Dr Nick Morgan is a leading global authority on Scotch whisky and head of whisky outreach at Diageo. In the years before Diageo he taught Modern Scottish History at the University of Glasgow.
Most of the past six months have been spent writing and editing his new book, A Long Stride: The Story of the World’s No. 1 Scotch Whisky, which is available now, with lockdown providing the perfect distraction-free period of time.
Settle in to discover the whiskies he would take to our desert island.
16 Years Old
One of my all-time favourites. I can’t think of anything better to drink if I was sitting in front of my campfire contemplating rescue. The rich smoke would go beautifully with the fish I’d just caught and cooked. I remember once having a long conversation in a marketing meeting about the transportational properties of single malt Scotch. Every sip of Lagavulin is an adventure. Sometimes it takes you to Islay, sometimes to imagined places.
36 Years Old 1977
I was lucky enough to bottle some exceptional whiskies as part of the Diageo Special Releases programme, but this Convalmore from 2013 was very special, with very unusual and varied fruit flavours. According to Dave Broom one of those rare rancio whiskies. We had bottled a Rare Malt, and another 1977 as a 28-year-old Special Release, but this one just blew the others away. It was a revelation. This was also a really good pack design, partly based on old Peter Dawson labels who had been distillery licensee back in the day. That’s where the blue bell trademark comes from.
18 Years Old 1996
I was given a bottle of this for Christmas back in 1996 and it was just one of the most perfect whiskies I’ve ever tasted. I’ve tried a few bottlings from different years since then, and while I know there can be quite a lot of variation between them, certainly none have come close to the wonderful combination of fruit, brine and smoke.
Old Weller Original
107 Proof 1992
I was lucky enough to spend a lot of time in Kentucky in the early to mid 1990s and had a crash course in Bourbon education. Stitzel Weller was still open when I first visited and I fell for the unique wheated Bourbon style it produced – I’m not really a fan of today’s rye-heavy Bourbons with their perennially ‘robust’ tasting notes.
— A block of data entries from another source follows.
Relaxed structures: amorphous SiO2/HfO2 with an oxide layer of 75% Ti and 25% Sc

Each slab has the added oxide between SiO2 below and HfO2 above. Learned potentials melted, quenched and relaxed it. DFT then relaxed only its middle, for up to 12 steps.

A slab (Hf24O111Sc2Si24Ti6), relaxed in r2SCAN:
167
Lattice="10.5 0 0 0 10.5 0 0 0 29" pbc="T T F"
O 4.05 3.231 5.301
O 6.595 4.036 5.374
O 1.349 4.02 5.554
O 7.47 6.649 5.564
O 6.12 1.372 5.711
O 5.039 7.69 5.719
O 3.249 5.728 5.784
Si 5.555 2.891 5.886
O 6.96 9.418 5.921
Si 2.902 4.169 6.034
O 9.084 4.483 5.972
Si 7.578 5.099 6.138
Si 6.583 7.89 6.2
O 8.576 0.774 6.392
Si 0.034 3.964 6.538
Si 3.808 7.034 6.548
Si 7.029 0.372 6.647
O 2.605 8.134 6.658
O 0.008 2.388 6.926
O 0.534 10.145 6.89
Si 9.966 0.881 7.202
O 5.448 2.96 7.492
Si 1.488 8.949 7.544
O 2.979 3.756 7.625
O 0.316 5.029 7.73
O 6.995 5.216 7.673
O 6.71 7.757 7.825
O 4.504 6.445 7.922
O 0.514 7.755 8.1
O 6.599 0.377 8.271
Si 4.164 3.02 8.449
Si 6.077 6.374 8.392
O 2.411 9.719 8.629
O 9.461 0.794 8.732
Si 0.559 6.25 8.74
O 3.743 1.508 8.858
O 1.279 1.612 9.248
Si 2.545 0.616 9.46
O 1.895 6.106 9.627
O 9.734 6.29 9.677
Si 6.598 1.045 9.755
O 4.412 3.852 9.795
Si 10.317 1.504 9.923
O 6.646 2.685 9.872
O 6.194 5.663 9.904
O 9.774 2.955 10.393
Si 5.892 4.09 10.408
O 5.408 0.275 10.62
O 7.901 0.613 10.665
O 2.558 0.291 11.052
Si 2.1 6.25 11.241
O 0.004 0.694 11.323
Si 9.607 6.337 11.274
O 2.921 7.625 11.586
O 8.777 4.986 11.662
O 2.859 4.989 11.84
O 8.841 7.64 11.778
Si 9.453 3.539 11.878
O 0.604 6.408 11.893
O 5.899 3.944 12.032
O 6.659 8.897 12.111
Si 5.613 10.13 12.101
Si 1.395 0.468 12.195
Si 8.038 0.824 12.251
O 8.423 2.387 12.584
Si 8.077 8.571 12.825
O 4.321 9.506 12.822
O 6.463 0.873 12.893
O 0.129 3.746 12.905
Si 3.817 7.923 12.916
O 8.745 10.081 12.977
Sc 4.301 4.901 13.099
O 4.889 6.766 13.137
O 1.105 9.62 13.056
O 1.729 1.657 13.204
Ti 6.685 3.039 13.822
O 7.681 4.486 14.105
O 2.866 7.871 14.255
O 8.059 7.861 14.266
Hf 1.258 3.205 14.434
O 5.055 3.343 14.418
O 2.835 4.613 14.627
Ti 1.361 8.729 14.594
O 10.008 2.374 15.372
O 0.201 7.463 15.38
O 2.714 2.303 15.58
O 7.42 2.416 15.632
Hf 8.799 4.162 15.738
O 8.902 9.793 15.72
O 0.274 4.765 15.751
Ti 8.873 7.839 15.922
O 1.846 9.93 15.877
Ti 3.961 3.94 16.015
Ti 9.026 0.968 16.219
Ti 3.293 0.707 16.284
O 8.276 6.11 16.338
O 5.534 4.877 16.462
O 4.904 10.472 16.52
Hf 1.054 6.088 17.082
O 4.443 2.567 17.255
O 2.767 4.865 17.393
O 10.263 0.624 17.555
O 7.79 0.957 17.699
O 8.07 4.017 17.684
O 7.375 8.04 17.673
O 10.062 7.99 17.672
Hf 6.626 5.901 17.838
O 2.173 7.803 17.77
O 2.486 0.629 17.916
Hf 6.41 2.638 17.886
Sc 6.274 9.866 18.028
Hf 1.057 9.567 18.097
O 0.031 5.413 18.561
O 4.953 6.653 18.577
O 5.647 1.179 19.01
O 5.696 4.226 18.987
Hf 3.693 4.394 19.227
O 4.768 9.365 19.166
Hf 3.531 7.777 19.311
Hf 8.784 8.045 19.262
Hf 3.784 0.752 19.431
Hf 9.138 0.935 19.359
O 10.299 2.549 19.45
Hf 9.217 4.151 19.429
O 7.911 6.116 19.632
O 10.195 9.613 19.607
O 2.931 2.633 19.8
O 7.754 2.57 19.806
O 2.346 9.56 19.826
O 7.654 9.653 19.768
O 2.624 6.005 19.891
O 3.693 0.837 21.476
O 8.941 0.838 21.469
O 3.69 4.334 21.476
O 8.939 4.335 21.471
O 3.688 7.832 21.47
O 8.937 7.833 21.464
O 1.163 0.837 21.669
O 6.41 0.833 21.666
O 1.16 4.335 21.67
O 6.409 4.332 21.669
O 1.156 7.835 21.659
O 6.407 7.834 21.659
Hf 7.524 6.084 21.948
Hf 7.524 9.583 21.946
Hf 2.276 2.586 21.96
Hf 7.525 2.584 21.953
Hf 2.273 6.086 21.954
Hf 2.274 9.584 21.951
Hf 4.938 0.831 23.061
Hf 10.187 0.833 23.057
Hf 4.937 4.333 23.061
Hf 10.185 4.334 23.059
Hf 4.937 7.832 23.054
Hf 10.185 7.834 23.051
O 3.639 2.587 23.44
O 8.888 2.586 23.431
O 3.638 6.087 23.431
O 8.886 6.089 23.427
O 3.64 9.582 23.426
O 8.889 9.585 23.421
O 0.83 2.585 23.484
O 6.082 2.581 23.48
O 0.829 6.087 23.478
O 6.082 6.085 23.476
O 0.831 9.581 23.476
O 6.083 9.58 23.476

A slab (Hf24O111Sc2Si24Ti6), relaxed in r2SCAN:
167
Lattice="10.5 0 0 0 10.5 0 0 0 29" pbc="T T F"
O 5.556 5.339 5.367
O 2.915 6.08 5.394
O 3.831 10.454 5.406
O 4.749 7.971 5.487
O 6.627 9.704 5.51
O 1.243 9.675 5.641
O 7.293 3.114 5.919
Si 4.431 6.442 5.872
O 9.223 9.119 5.909
Si 5.069 9.499 5.946
O 1.045 4.351 6.028
O 0.517 7.113 6.026
Si 2.395 0.167 6.204
O 1.891 1.73 6.259
O 9.864 2.401 6.33
Si 1.555 5.878 6.283
Si 6.113 4.17 6.365
Si 0.204 8.68 6.418
Si 7.862 9.688 6.587
Si 0.844 2.901 6.764
O 4.822 3.277 6.838
Si 8.362 2.306 6.896
O 8.015 0.734 7.075
O 4.457 6.346 7.486
O 5.171 9.845 7.545
O 6.718 4.893 7.704
O 2.683 10.059 7.691
O 7.599 8.615 7.802
O 1.917 5.953 7.864
O 0.293 8.938 8.024
Si 4.509 2.993 8.417
O 8.348 3.036 8.367
O 0.941 3.118 8.377
Si 3.371 5.82 8.549
Si 4.021 10.445 8.527
O 3.85 1.557 8.616
Si 7.117 3.914 8.948
O 3.652 4.265 8.967
O 5.872 2.951 9.281
Si 7.584 8.558 9.406
Si 10.467 8.507 9.55
O 8.999 7.858 9.767
O 3.359 6.655 9.919
O 7.633 10.105 9.941
Si 1.006 3.461 10.015
O 4.256 9.919 10.002
O 6.332 7.791 10.063
O 0.997 7.526 10.234
O 7.721 4.552 10.286
O 1.424 4.968 10.402
O 0.013 9.893 10.406
O 2.072 2.478 10.801
O 10.057 3.32 10.759
Si 2.008 6.42 10.819
O 7.857 2.029 11.075
Si 8.532 3.5 11.249
Si 7.529 0.493 11.266
Si 5.868 7.4 11.591
Si 4.593 10.103 11.573
O 5.317 5.933 11.804
O 6.037 0.307 11.86
Si 10.423 10.12 11.99
O 4.752 8.562 12.102
O 3.33 0.458 12.175
Si 2.157 1.64 12.196
O 0.705 0.962 12.324
O 8.768 10.456 12.325
O 2.248 6.65 12.378
O 7.284 7.534 12.428
O 8.144 4.037 12.723
O 0.437 8.999 13.001
O 4.893 2.902 13.12
Sc 5.78 4.66 13.218
O 2.227 2.503 13.59
Sc 2.162 8.144 13.6
Si 7.552 7.366 14.027
Ti 8.489 0.076 14.348
O 9.788 2.265 14.31
O 8.787 6.288 14.403
Ti 3.807 3.037 14.523
O 7.758 8.912 14.491
O 6.225 6.63 14.605
O 7.167 1.146 14.686
Hf 8.774 3.884 14.668
O 4.351 4.78 14.696
O 3.456 9.258 14.764
O 6.748 4.034 15.081
O 0.041 4.577 15.349
O 1.223 7.556 15.301
O 9.755 0.098 15.598
O 4.484 1.475 15.627
Ti 10.31 6.428 15.646
Hf 0.847 2.395 15.656
O 1.715 0.563 15.777
O 2.518 3.478 16.095
O 9.44 8.064 16.114
Ti 3.446 10.37 16.085
Hf 6.441 2.197 16.228
Hf 5.766 5.528 16.276
Ti 0.404 9.334 16.281
O 8.363 2.963 16.584
O 5.29 3.647 17.246
O 4.008 6.061 17.188
O 7.168 6.47 17.294
O 2.07 9.171 17.33
O 4.582 9.417 17.417
O 10.128 6.136 17.496
O 0.269 2.38 17.587
Ti 3.324 3.952 17.841
O 10.098 9.479 17.912
O 6.787 1.361 18
Hf 3.445 7.747 18.019
Hf 8.588 7.746 17.95
O 3.114 2.297 18.349
Hf 8.745 2.516 18.554
O 7.412 9.092 18.657
O 1.854 4.474 18.84
O 1.835 7.437 19.207
Hf 5.652 9.647 19.192
Hf 5.583 2.696 19.305
Hf 0.442 5.798 19.298
Hf 1.228 2.293 19.37
O 7.32 3.552 19.358
Hf 0.908 9.311 19.36
O 1.866 0.456 19.572
O 9.914 4.048 19.648
O 4.526 8.011 19.63
O 9.737 1.113 19.679
O 4.351 4.188 19.669
O 9.726 7.588 19.7
O 4.809 0.82 19.792
O 0.48 2.484 21.38
O 5.73 2.484 21.378
O 0.482 5.984 21.382
O 5.731 5.985 21.38
O 0.484 9.479 21.385
O 5.732 9.482 21.381
O 3.204 2.492 21.574
O 8.453 2.483 21.572
O 3.202 5.994 21.576
O 8.454 5.987 21.576
O 3.204 9.489 21.575
O 8.456 9.483 21.575
Hf 4.319 0.74 21.861
Hf 9.569 0.734 21.863
Hf 4.319 4.242 21.862
Hf 9.569 4.235 21.863
Hf 4.321 7.741 21.864
Hf 9.573 7.735 21.867
Hf 1.733 2.49 22.964
Hf 6.981 2.483 22.962
Hf 1.733 5.99 22.968
Hf 6.984 5.984 22.965
Hf 1.736 9.488 22.969
Hf 6.985 9.483 22.965
O 0.438 0.74 23.337
O 5.686 0.738 23.337
O 0.437 4.24 23.338
O 5.687 4.238 23.336
O 0.442 7.735 23.343
O 5.692 7.736 23.338
O 2.879 0.741 23.387
O 8.129 0.734 23.387
O 2.88 4.242 23.388
O 8.129 4.232 23.386
O 2.885 7.742 23.395
O 8.134 7.736 23.393

A slab (Hf24O111Sc2Si24Ti6), relaxed in r2SCAN:
167
Lattice="10.5 0 0 0 10.5 0 0 0 29" pbc="T T F"
O 7.792 6.409 5.371
O 9.318 0.576 5.485
O 6.5 4.325 5.524
O 5.131 6.697 5.479
O 0.735 9.336 5.509
O 4.4 3.028 5.561
O 9.634 3.344 5.655
O 1.735 3.892 5.747
O 7.236 1.981 5.81
O 2.828 7.731 5.768
Si 6.416 5.857 5.946
O 10.344 5.91 5.862
Si 8.843 1.992 6.145
Si 5.953 2.95 6.126
O 9.013 8.357 6.125
Si 9.833 9.723 6.221
Si 0.259 4.372 6.266
Si 9.035 6.769 6.327
Si 2.049 9.017 6.366
Si 3.193 3.701 6.475
O 2.794 10.474 6.474
Si 3.943 6.858 6.582
O 3.531 5.275 6.956
O 3.059 2.506 7.597
O 6.294 5.914 7.575
O 9.304 1.963 7.714
O 5.747 2.725 7.715
Si 2.815 0.906 7.826
O 4.352 7.884 7.818
O 1.593 8.544 7.849
O 9.842 10.011 7.821
O 0.318 4.396 7.893
O 8.743 6.346 7.899
Si 10.226 0.905 8.548
O 1.346 0.961 8.517
O 3.918 0.04 8.712
Si 7.461 5.685 8.677
O 7.516 4.09 8.994
Si 4.285 8.964 9.04
Si 6.254 3.076 9.192
O 1.493 6.327 9.218
Si 1.088 4.779 9.303
Si 1.634 7.923 9.35
O 5.783 8.938 9.643
O 6.954 1.753 9.791
O 2.45 4.047 9.831
O 9.596 0.974 10.038
O 7.07 6.553 9.968
O 3.075 8.386 9.978
O 5.067 3.673 10.112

Give me the good old days, particularly this high-strength Old Weller 107, soft and luscious on the palate, the alcohol tamed by a cube or two of ice, like honeycomb with a topping of vanilla ice cream.
Under the circumstances I could hardly not choose this. Everyone’s favourite desert island whisky. A most satisfying drink that never fails to disappoint. Great nose, great mouthfeel and a wonderful richness. Depth of flavour I remember was an advertising line used by the brand in the 1990s, and it couldn’t be more true. I think you look for completeness in blends, and this one has it. I actually have a 4.5 litre bottle on my desk. Could it be that one?
A brief final luxury
Perfectly protected against the elements in its heavy duty carry-case, with a few sets of spare strings, a tuner and capo, my beautifully toned Taylor 310. When I bought it my intention was to get a second-hand Martin D-18, which I tried. But the guy in the shop brought me this one too. I spent about an hour or more just playing the C chord on each in turn and decided the Taylor was for me. I love playing this guitar, and after having had it for 15 years or so it’s beginning to fit me like a glove. With a glass by my side, and its rich resonant tones in my ear, I could be perfectly happy.